There are transitions like this between each of the worlds. What was intriguing to me was basing the transitions on graphic ideas like shape, color, and positive/negative space—not just making a small thing larger. For example, as you move into the dot-screen pattern of a newspaper photo the dots become umbrellas as seen from above.

Each world has its own little set of stories, containing images that suggest relationships and interactions rather than presenting definitive story lines. I’m working with a loose definition of the word “narrative,” but it is consistent with how I make my books—using images rather than words to set up characters, situations, and environments. Each viewer will infer different things about this universe and create their own ideas about it.

Screen from David Weisner's 'Spot' (HMH)

Screen from David Wiesner’s ‘Spot’ (HMH)

Some of the motifs and characteristics of earlier stories emerge here–visual adventures to other worlds (Free Fall, etc.), the atypical perspectives (Flotsam, etc.), and I’m fairly certain I recognized a few creatures from Mr. Wuffles. Was this intentional or are they pictorial challenges and themes that continue to intrigue you?

As I started to conceive what would be in the various worlds, I thought it would be fun to take themes that I’ve used in my books and develop variations on them for some of the settings. Some are specifically related and some only peripherally.

The black-and-white cat who appears in a couple of worlds, and the tiny aliens lifting a sandwich in the space terminal appear in Mr. Wuffles. There is a hint of the airborne world of Sector 7 in one of the photos found in the world under the armchair. In the underwater world of Flotsam, and in others of my books, fish are reoccurring images; that’s a visual I like exploring.

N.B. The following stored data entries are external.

Simulation summary

Within PBEsol, Fe3Ni4Ga (P4/mmm) is found to have a net moment of 1.20 μB/atom. Within HSE06, GaMgPt₂ (P4/mmm, #123) is found to have an energy of formation of -0.88 eV/atom. Within SevenNet-0 (machine-learned potential), GaMo₂C (R3m, #160) is found to have a shear modulus (Hill average) of 50.53 GPa, a Young's modulus (Hill average) of 138.3 GPa, an elastic constant C11 of 250.8 GPa, an elastic constant C12 of 129.3 GPa, an elastic constant C13 of 139.4 GPa and an elastic constant C33 of 263.9 GPa. ZnHgMgSe₃ (P3m1, #156) ((11-20) biaxial strain, ε = -1%) was studied in HSE06, where its calculated band gap equals 1.19 eV. Within r2SCAN, TlAlCu₂Se₄ (I-4, #82) is found to have a lowest optical phonon at the zone centre (negative if imaginary) of 54.41 cm⁻¹, a mean lattice thermal conductivity at 300 K of 3.382 W/(m K), a lattice thermal conductivity across the c axis at 300 K of 3.479 W/(m K), a lattice thermal conductivity along the c axis at 300 K of 3.189 W/(m K) and a mean lattice thermal conductivity at 300 K with a single isotope of each element of 3.398 W/(m K). Zr₂CN₄ (P-3m1, #164) was studied in SCAN+rVV10, where its calculated smallest direct gap equals 2.630 eV. Within Stillinger-Weber (force field), ZnHg₃Se₄ (Amm2, #38) (pressure: 2 GPa) is found to have a volume of 25.8 Å³/atom. Within vdW-DF-C09, germanium telluride (Cmcm, #63) (remark: doubtful: it relaxed to a cell whose proportions differ from the given one's by over 8%) is found to have a volume of 30.0 Å³/atom. As measured, GeTe (Fm-3m) has a volume of 26.81 Å³/atom (diffraction). Within HSE06, CdAgLaSb₂ (P3m1, #156) is found to have a volume of 28.7 Å³/atom. Within r2SCAN, GaTiN₂ (P4/mmm, #123) is found to have a bulk modulus of 242 GPa. Within LDA, Zn₃PdCa₂ (R-3m, #166) is found to have a volume of 17.8 Å³/atom. MnC₂N₂SeS (Cm, #8) was studied in r2SCAN+rVV10 (remark: not the ground state), where its lowest optical phonon at the zone centre (negative if imaginary) equals 75.12 cm⁻¹. Ta₂VN₃ (R32, #155) (in the VW₂N₃ lattice) was studied in PBEsol, where its calculated band gap equals 0.00 eV. Within PBEsol, Hf2Ta3Pt (R-3m) is found to have a bulk modulus of 190 GPa. Within CHGNet 0.3.0 (machine-learned potential), zirconium diphosphide (P6/mmm, #191) is found to have a volume of 16.0 Å³/atom. In the lab, ZrP2 (Pnma) shows a volume of 16.69 Å³/atom (diffraction). Within r2SCAN+SOC, wolframite-type indium vanadate ((100) biaxial strain, ε = +1.5%) is found to have an energy relative to the unstrained cell of 3.882 meV/atom and a mean in-plane stress, positive in tension of 3.739 GPa. K₂HSeI (P2₁/m, #11) was studied in TM, where its mean electron mass equals 0.35 m_e. Within r2SCAN, CdZnMg₂Te₄ (Pm, #6) ((001) biaxial strain, ε = +2.4%) is found to have a volume of 33.7 Å³/atom. Cu₂BaSiS₄ (I-42m, #121) was studied in TASK (remark: doubtful), where its mean electron mass equals 0.49 m_e. WRu (Pmma) was studied in PBEsol (remark: without LO-TO splitting), where its top optical phonon equals 215 cm-1. Within PET-OMat-S (machine-learned potential), Zn₄Be₂Se₂Te₃S (Cm, #8) is found to have an energy of formation of -0.57 eV/atom. InCd₂AgS₄ (I-42m, #121) (pressure: 1.5 GPa) was studied in HSE06, where its calculated band gap equals 1.80 eV. zinc telluride (F-43m, #216) ([001], [110] shear strain component = +4.5%) was studied in r2SCAN, where its lowest optical phonon at the zone centre (negative if imaginary) equals 171.2 cm⁻¹, its mean electronic relative permittivity equals 7.877 and its long-wavelength refractive index (mean over directions) equals 2.807. In experiments on unstrained ZnTe (cubic, point group -43m, F-43m), the refractive index is 3.01 (single crystal, at 616 nm). In experiments on unstrained ZnTe (sphalerite, F-43m), the electronic permittivity is 7.28. Zn₂SSe (R3m, #160) was studied in PBEsol on HSE06 bands + spin-orbit coupling, where its electron mobility at 300 K (mean over directions) equals 508.4 cm²/(V s), its electron mobility at 300 K (in the basal plane) equals 508.9 cm²/(V s), its electron mobility at 300 K (along c) equals 507.3 cm²/(V s), its electron mobility at 300 K (in the strained plane, on average) equals 508.9 cm²/(V s), its electron mobility at 300 K (normal to the strained plane) equals 507.3 cm²/(V s) and its hole mobility at 300 K (mean over directions) equals 80.77 cm²/(V s). Within HSE06, Al₄IrRh₃ (P4/mmm, #123) is found to have a lowest optical phonon at the zone centre (negative if imaginary) of 86.25 cm⁻¹. Within HSE06, NaAgCdGeSe4 (I-4) (+1% uniaxial strain along [100], other dimensions held) is found to have a lowest optical phonon at the zone centre (negative if imaginary) of 34.94 cm⁻¹. Within r2SCAN, Ra₂Rb₂S₂O (Cm, #8) is found to have an energy of formation of -1.77 eV/atom. SiSSe (Cmmm) was studied in r2SCAN+D3(BJ), where its calculated band gap equals 2.46 eV. Au₅Nb (Cmmm, #65) was studied in r2SCAN, where its density equals 16.91 g/cm³, its mean distance to the nearest neighbour equals 2.808 Å, its lattice constant a equals 4.391 Å, its lattice constant b equals 12.01 Å, its lattice constant c equals 4.016 Å and its mean distance from the Au site to its 12 nearest neighbours equals 2.931 Å. Sn₃TiTe₄S₄ (P2/m, #10) was studied in rVV10, where its density equals 5.219 g/cm³, its mean distance to the nearest neighbour equals 2.708 Å, its lattice constant a equals 6.357 Å, its lattice constant b equals 3.708 Å, its lattice constant c equals 14.08 Å and its β of the conventional cell equals 91.87 °. HgLaSbO (P4/nmm, #129) was studied in r2SCAN, where its volume equals 23.3 Å³/atom. Within PBEsol, altaite (lead telluride) is found to have a longitudinal speed of sound in a polycrystal of 3.124 km/s, a transverse speed of sound in a polycrystal of 1.806 km/s and an elastic Debye temperature of 185.3 K. In the lab, it shows a longitudinal speed of sound of 2900 m/s (NaCl type), a transverse speed of sound of 1610 m/s (300 K, ultrasonic pulse-echo) and a Debye temperature of 130 K (calorimetric, average over 20-260 K).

DFT results

low-density a-InGaZnO₄ (ρ = 5.24 g/cm³), O atom (bonded to 1 Ga and 2 Zn; to 1 In, 1 Ga and 1 Zn without the defect; 3.14 Å from the defect) at interstitial H (charge -1; as a hydroxyl; nearest metals Zn at 2.4 Å, Zn at 2.5 Å, Zn at 2.6 Å, In at 3.1 Å and Ga at 3.3 Å) / r²SCAN (remark: not checked against measurements; a learned potential made the glass; metals trap two of the electrons, and in HSE06 such forms are almost never as stable as charge +1; includes a lasting rearrangement of the glass; without the cell's charged background, about 0.2 eV higher per unit of positive charge; with the core hole its sign may differ) / initial-state O 1s core-level binding energy shift relative to the O average in the defect-free film: -0.79 eV / initial-state contribution to the O 1s binding energy shift, referenced to the same atom with no defect present: -0.25 eV
amorphous SiO₂ with 4.1 OH/nm², reaction O-H* + MoCl5 → O-MoCl4* + HCl at a full inhibitor layer of butyltrihydroxysilane (bound by Si(nBu)(OH)3 + H* → SiC4H11O2* + H2O; 2.8 per nm²), 1.45 nm² cell, gas at 10 Pa / transition-state theory on optB88-vdW//r²SCAN+rVV10 (remark: not checked against measurements; one patch of a glass that a learned potential made; the slab has a lower form; with estimated vibrations) / log10 of the rate constant from the adsorbed state in s⁻¹ at 400 °C: 0.2
hydroxylated monoclinic HfO₂ (1̄11) facet with 2.3 terminal OH and 2.3 μ-OH groups per nm², surface Hf atom (bonded to 6 O, and to N of the adsorbate; 1.6 Å below the adsorbate-free surface's top heavy atom) beside intact adsorbed imidazole, coverage 0.76 per nm² / PBEsol ΔSCF on r²SCAN+rVV10 geometries (remark: its lab check passed, but had no case like this; its calibration, in a metal, may not carry over; less sure for a transition metal in a compound) / EB(Hf 4f7/2) (adsorbate-free surface E_vac = 0, calibrated to one experimental line): 21.14 eV
cyclo-C(CH₃)CH₂CH₂CHCHCH adsorption structure on Mo(110) / r²SCAN+rVV10//rev-vdW-DF2 (remark: the same calculation in rev-vdW-DF2 missed its lab check) / adsorption energy, with more negative values meaning stronger binding: -2.94 eV / reaction energy of formation from gaseous CH₄ and gaseous H₂: 4.97 eV
α-PbO₂-type TiO₂ with 1 Er and 1 Ta both substituting for Ti per 8 formula units, lowest arrangement found, stress-free, space group C2 / HSE06 on r²SCAN+rVV10 geometries (remark: not checked against measurements; the α-PbO2-type cell is partly reconstructed; the α-PbO2-type cell's phonons weren't tested; 4f levels left out) / calculated electronic band gap: 4.42 eV
bare Ru(0001), full inhibitor layer of 1,2-ethanedithiol (bound by ethanedithiol → C2H5S2* + ½ H2), 1.57 nm² cell, 3.2 molecules per nm² / RPBE//r²SCAN+rVV10 (remark: r2SCAN+rVV10 missed its lab check on layers' densities and losses) / average reaction energy per molecule: -1.51 eV / reaction energy for re-adsorption of the most weakly bound molecule: -1.06 eV
YSi in Cmcm, 0.2 at.% excess Y / r²SCAN + transition-state theory with r²SCAN vibrations (remark: this method missed its lab check on diffusion in compounds; a lower path may exist) / Ea of the net-transport (non-tracer) diffusivity of Y along a at 300 °C: 3.47 eV / log10 of the mass-transport (non-tracer) diffusion coefficient of Y along the a axis in cm²/s at 100 °C: -49.6 / log10 of the mass-transport (non-tracer) diffusion coefficient of Y along the a axis in cm²/s at 300 °C: -33.2 / log10 of the mass-transport (non-tracer) diffusion coefficient of Y along the a axis in cm²/s at 400 °C: -28.7 / frequency factor D0 for net Y transport along a (not the tracer value): 0.002 cm²/s / ΔV* for Y diffusion ∥ a (net transport, not tracer): 0.96 atomic volumes
Mo_2 on Si(111) terminated with 1 ML CH₃, counted as one CH₃ per top Si atom, lowest heaped or upright form / r²SCAN+rVV10 / shortest Mo-Mo internuclear distance in the cluster: 2.02 Å / distance to the nearest surface H atom: 2.66 Å / Bader charge transfer from the cluster to the support (positive when the cluster loses electrons): 0.07 e / net spin magnetization of the cluster by Hirshfeld partitioning: 0.2 Bohr magnetons / cluster–substrate binding energy excluding the relaxation of the detached cluster (positive = bound): 0.30 eV
rearranged form of bare β-Si3N4(0001), after replacing 2 N by 3 O at 0.7 places per nm², reaction 2 N(surface) + 3/2 O2(g) → 3 O(surface) + N2(g), 1.50 nm² cell / r²SCAN+rVV10 (remark: not checked against measurements; its edge-sharing tetrahedra may be unusually reactive) / mean ΔE_rxn from zero up to this coverage: -10.25 eV
2H-aluminum nitride, cadmium-on-aluminum substitution (Cd_{Al}), in its lowest form at each charge / r²SCAN (remark: not checked against measurements) / relaxation volume of the defect with charge +1, electron chemical potential at the VBM: 10.1 Å^3 / Ω_rel for q = +1 with EF at the conduction-band minimum: 16.8 Å^3 / change in formation energy per unit tensile biaxial strain in the (001) plane for charge state +1 with the Fermi level at the valence band maximum: -125 meV/% / strain derivative of the defect formation energy for uniaxial stress along [100] (tensile strain positive), charge state +1, EF at the VBM, minimum over defect orientations: -83 meV/% / max ∂E_form/∂ε for [100] uniaxial stress, tension positive, maximum taken over orientations, charge state q = +1, εF = VBM: -26 meV/%
Au monomer on monolayer WS₂, unreacted with the surface / r²SCAN+rVV10 (remark: this method missed its lab check) / energy required to remove the adatom from the surface to vacuum as a free atom: 0.96 eV
bare RuAl(110), surface Ru atom (bonded to 6 Al and 4 Ru, and to 2 C of the adsorbate; 0.2 Å above the adsorbate-free surface's top heavy atom) beside reacted MgCp2 (split into C5H5Mg (on Al and Ru) and C5H5 (on Ru)), coverage 1.00 per nm² / r²SCAN ΔSCF on r²SCAN+rVV10 geometries (remark: its lab check passed, but had no case like this; other products may be lower) / Ru 3d5/2 relative binding energy (substrate line set to zero): 0.32 eV / Ru 3d5/2 CLS in the initial-state approximation, relative to the substrate peak: 0.26 eV / relaxation contribution to the Ru 3d5/2 chemical shift with respect to the substrate peak: 0.06 eV
orthorhombic rhodium silicide(011) surface in Pnma, outer planes as cut: Rh2/Si2/Si2/Rh2 at depths of 0.0/0.7/1.8/2.5 Å, axes: 5.6 × 3.1 × 6.4 Å / r²SCAN+rVV10//rev-vdW-DF2 (remark: not checked against measurements) / vacuum work function: 4.47 eV
(101̄0) slab in vacuum with 6 cation layers cleaved from bulk wurtzite GaN (space group P6_3mc), 2×1 cell, with 1 NH3 taken up on each face per 33 Å² cell / r²SCAN+rVV10 (remark: not checked against measurements) / percentage change from bulk in the separation of cation layers 1 and 2 (labelled from the surface inwards, mean of upper and lower faces): -1.3 % / percentage change from bulk in the separation of cation layers 2 and 3 (labelled from the surface inwards, mean of upper and lower faces): -0.3 % / percentage change from bulk in the separation of cation layers 3 and 4 (labelled from the surface inwards, mean of upper and lower faces): -0.2 %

Bugs appear in Mr. Wuffles—but long before that, they were in my first attempts to make Spot into a book. So I guess they’ve come full circle!

Did you work with the developers to see how the storytelling could be enhanced or had you seen enough apps to know where you wanted to go with this story?

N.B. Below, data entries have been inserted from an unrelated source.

Formula  Symmetry  Theory  Shear modulus [GPa]  Young's modulus [GPa]
Co$_2$MnSi  Imm2, orthorhombic  r2SCAN meta-GGA  95  240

hexagonal tantalum diboride was studied in LAK (remark: without LO-TO splitting), where its ω_max(Γ) equals 797 cm⁻¹.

DFT results

Compound & System & Method & Remark & Result \\
\hline
CdS0.9375Se0.0625/Hg0.625Cd0.375S on InP(001) & - & HSE06 with spin–orbit coupling & - & ΔEc (second layer relative to the first layer) -0.726 eV; ΔEv (first layer relative to the second layer) -0.381 eV; computed band gap of the first layer 2.033 eV; computed band gap of the second layer 0.926 eV \\
GaN with an a-La0.8Be0.2O1.4 overlayer & - & r2SCAN with hybrid band edges & a learned potential made the glass; this method failed a lab check: barrier for electrons & conduction-band offset ΔEc (barrier for electrons) 1.641 eV \\
Ru2Si on Si(001) & - & r2SCAN with HSE06 band edges & this method failed its lab check & Schottky barrier height for electrons 0.69 eV; Schottky barrier height for holes 0.43 eV \\
β-(AlxGa1−x)2O3 (x = 0.25)/β-AlInxGa1−xO3 (x = 0.5) heterojunction, strained to β-AlIn0.5Ga0.5O3 (010) & - & a dielectric-dependent hybrid with spin–orbit coupling & - & ΔEc (second layer relative to the first layer) -0.366 eV; computed band gap of the first layer 5.328 eV; computed band gap of the second layer 5.136 eV \\
P63/mmc Co (10-10) on top of Pnma YCuS2 (100) & - & r2SCAN+rVV10 with HSE06 band edges & this method failed a lab check: a barrier's change between two metals on one substrate & Schottky barrier height for electrons 1.03 eV; Schottky barrier height for holes 1.62 eV \\
Pm-3m Ca3BiN(110) on F-43m CuI(110) & - & r2SCAN+rVV10 & - & work of separation 0.46 J m⁻²; minimum interfacial distance 2.55 angstrom; interface dipole potential -1.29 eV \\
B in place of Si at the interface of NiSi2(111) on Si(111), type A & 1.95×10¹⁴ per cm² & HSE06 & the Fermi level reaches a band edge; a lone dopant may differ; an idealized interface; the same calculation in r2SCAN failed its lab check & Schottky barrier height for electrons 1.13 eV; ΦBp 0.02 eV \\
RuO2 deposited on InAlP2 (001) & - & r2SCAN with HSE06 band edges & this method failed a lab check: a barrier's change between two contacts on one III–V crystal; this method failed a lab check: a barrier's change between two nitrides or other such compounds on Si or Ge & Schottky barrier height for electrons 1.41 eV; Schottky barrier height for holes 0.82 eV \\
SnS on BiI3 & - & r2SCAN+rVV10 with HSE06 band edges & this method failed a lab check: barrier for holes & ΔEv (bottom layer relative to the top layer) -1.671 eV \\
P63/mcm Zr5Ge3(10-10) on Pm-3m SrTiO3(110) & - & r2SCAN+rVV10 & this method failed a lab check: work of separation & work of separation 2.67 J m⁻² \\
AuIn2 deposited on GaAs (100) & - & r²SCAN & - & specific interface energy γi 0.71 J m⁻² \\
PbGeO3/AgSbO3 heterojunction, strained to PbGeO3 (001) & - & a dielectric-dependent hybrid with spin–orbit coupling & this method failed a lab check: barrier for electrons & ΔEc (second layer relative to the first layer) 0.102 eV \\
Mo2C deposited on c-BN (110) & - & r2SCAN with HSE06 band edges & this method failed its lab check & Schottky barrier height for electrons 2.69 eV; Schottky barrier height for holes 3.10 eV \\
Pt3Sn(111) on Li2O(111) (antifluorite structure) & - & r2SCAN+rVV10 & this method failed a lab check: a work of adhesion's change between two substrates & work of separation 0.72 J m⁻²; interfacial work of adhesion (bounded above by 2γ of the metal) 0.72 J m⁻²; contact angle (CA) 125 ° \\
Cu3Au(111) on Si2N2O(110) (sinoite structure) & - & r2SCAN+rVV10 & this method failed its lab check & work of separation 1.71 J m⁻²; interfacial work of adhesion (bounded above by 2γ of the metal) 1.71 J m⁻²; contact angle (CA) 87 ° \\
phosphorene/MoSi2N4 vdW heterojunction & - & r2SCAN+rVV10 with HSE06 band edges & - & ΔEc (top layer relative to the bottom layer) -0.232 eV \\
Ag3Sn deposited on ZnO (000-1) & - & r2SCAN with HSE06 band edges & this method failed its lab check & Schottky barrier height for electrons 0.47 eV; Schottky barrier height for holes 2.03 eV \\
PdSi deposited on Si (111), with segregated Y & - & r²SCAN & - & specific interface energy γi 0.35 J m⁻² \\
Zn deposited on F-terminated diamond (100) & - & r2SCAN with HSE06 band edges & this method failed its lab check & Schottky barrier height for electrons 1.26 eV; Schottky barrier height for holes 4.04 eV \\
P-6m2 NbN(10-10) on R-3m PdCoO2(01-12) & - & r2SCAN+rVV10 & - & work of separation 2.72 J m⁻²; minimum interfacial distance 1.96 angstrom; contact potential difference Φ(film) − Φ(substrate) 0.36 eV \\
NiSb deposited on c-BN (110) & - & r²SCAN & - & specific interface energy γi 3.61 J m⁻² \\
GdSi2 deposited on Si (100), with segregated Ti & - & r²SCAN & - & specific interface energy γi 0.55 J m⁻² \\
Si (111) with an epitaxial Lu2O3 overlayer & - & r2SCAN with dielectric-dependent hybrid r2SCAN band edges & this method failed its lab check & valence-band offset ΔEv (barrier for holes) 2.51 eV; IPE threshold 3.60 eV \\
Pm-3m ScPt(110) on C2/m In2Si2O7(110) & - & r2SCAN+rVV10 with HSE06 band edges & this method failed a lab check: a barrier's change between two metals on one substrate & Schottky barrier height for electrons 0.70 eV; Schottky barrier height for holes 4.07 eV \\
AuSn deposited on α-Ga2O3 (0001) & - & r2SCAN with HSE06 band edges & this method failed its lab check & Schottky barrier height for electrons 1.55 eV; Schottky barrier height for holes 3.08 eV \\
I4/mmm In(101) on P21/c As2S3(010) & - & r2SCAN+rVV10 & - & minimum interfacial distance 2.97 angstrom; interface dipole potential -0.42 eV \\
Al0.625Ga0.375As0.125Sb0.875/In0.625Al0.375As0.6875Sb0.3125 heterojunction, strained to GaSb (001) & - & HSE06 with spin–orbit coupling & - & ΔEc (second layer relative to the first layer) -0.764 eV; ΔEv (first layer relative to the second layer) 0.173 eV; computed band gap of the first layer 1.325 eV; computed band gap of the second layer 0.734 eV \\
P63/mmc AuSn (10-11) on top of P-4m2 Ga2AsP (100) [zincblende (110)] & - & r2SCAN+rVV10 with HSE06 band edges & this method failed a lab check: a barrier's change between two metals on one substrate & Schottky barrier height for electrons 1.27 eV; Schottky barrier height for holes 0.49 eV \\
film of P42/n Nb3Si (100) on Fm-3m SnTe (100) & - & r2SCAN+rVV10 & this method failed a lab check: work of separation & work of separation 2.25 J m⁻² \\
TiTe2/HfSe2 monolayer & - & r2SCAN+rVV10 & - & ideal work of separation (unrelaxed) 0.302 J m⁻²; vertical distance between the monolayer and the surface 3.293 angstrom; contact work function 5.027 eV; change in vacuum level upon adsorption of the 2D material 0.059 eV \\
La (111) in contact with anti-rutile-type Ti2N (111) & - & r2SCAN+rVV10 & - & work of separation 2.15 J m⁻²; interfacial work of adhesion (bounded above by 2γ of the metal) 1.70 J m⁻²; contact angle (CA) 0 °; interface distance d_int 2.54 angstrom \\
TiSi2 deposited on AlN (10-10) & - & r²SCAN & - & specific interface energy γi 1.89 J m⁻² \\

I knew what I wanted Spot to be from the start. I found that most of the apps were book-based or game-based, and even the book apps tended to have games and puzzles in them. I wanted to make something that was all narrative without any gaming aspect—no keeping score, no winning or losing. I didn’t want anything to interrupt the narrative flow.

The little of the art that I’ve seen is gorgeous—your trademark luminous colors appear even more so on the screen. Did your approach to creating art for an app vs a book differ?

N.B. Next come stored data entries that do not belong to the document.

Calculated properties

HfZr17Zn3N3 [P1] | DFT-r2SCAN | near-Fermi-level density of states (DOS, window half-width ≈ 0.4 eV) 0.765 states/eV per atom
YAu3Ga2 [C2/m] | WC | near-Fermi-level density of states (DOS, window half-width ≈ 0.4 eV) 0.353 states/eV per atom
Ag3SiTe4 [Pmn21] | DFT-HSE06 | near-Fermi-level density of states (DOS, window half-width ≈ 0.4 eV) 0.467 states/eV per atom
B2 rhodium aluminide | DFT-HSE06 | near-Fermi-level density of states (DOS, window half-width ≈ 0.4 eV) 0.189 states/eV per atom
La2Au4CuGa3 [P-4m2], Ni substituting for Au (site 2 of 3), 1 in 16 | DFT-PBEsol | near-Fermi-level density of states (DOS, window half-width ≈ 0.4 eV) 0.593 states/eV per atom
MgCu2SbS4 [I-42m] | r2SCAN+SOC | near-Fermi-level density of states (DOS, window half-width ≈ 0.4 eV) 0.311 states/eV per atom
BaSrGe2 [Pmc21], neutral Sr vacancy, 32-atom cell | N12 | near-Fermi-level density of states (DOS, window half-width ≈ 0.4 eV) 0.490 states/eV per atom
4Hb-tantalum disulfide, Na incorporated on the Ta sublattice (site 2 of 2), 1 in 12 | r2SCAN+D3(BJ) | near-Fermi-level density of states (DOS, window half-width ≈ 0.4 eV) 0.466 states/eV per atom
WFePd6 [P4/mmm], neutral Pd-on-Fe antisite, 32-atom cell | vdW-DF2 | near-Fermi-level density of states (DOS, window half-width ≈ 0.4 eV) 0.839 states/eV per atom | spin polarization near the Fermi level -33.10 % | total spin magnetic moment of the cell 12.03 Bohr magnetons | maximum site-projected spin moment 3.154 Bohr magnetons
VRh6Al [P4/mmm], Ni incorporated on the Rh sublattice (site 2 of 2), 1 in 24 | DFT-r2SCAN | near-Fermi-level density of states (DOS, window half-width ≈ 0.4 eV) 0.777 states/eV per atom
211 MAX phase Ta2AlC, Hg incorporated on the Al sublattice, 1 in 8 | DFT-HSE06 | near-Fermi-level density of states (DOS, window half-width ≈ 0.4 eV) 0.271 states/eV per atom
Pd3AuTe8 [C2/m] | HISS | near-Fermi-level density of states (DOS, window half-width ≈ 0.4 eV) 0.375 states/eV per atom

I designed, drew, and painted all the art, with the exception of some architectural elements that were made digitally to save space—there is, in fact, a limited amount of digital space available. That space issue was the biggest challenge. Wherever I could I worked in a modular way. Background elements were often created from smaller pieces that could be repeated and combined in different ways. A specific world would contain a small library of “parts” that some of the environment would be built from. Only the original piece takes up space—each repetition does not. Really.

The developer, Smashing Ideas, was great about explaining all the technical stuff. They also brought a sound designer. The aural part of the experience added a whole other dimension.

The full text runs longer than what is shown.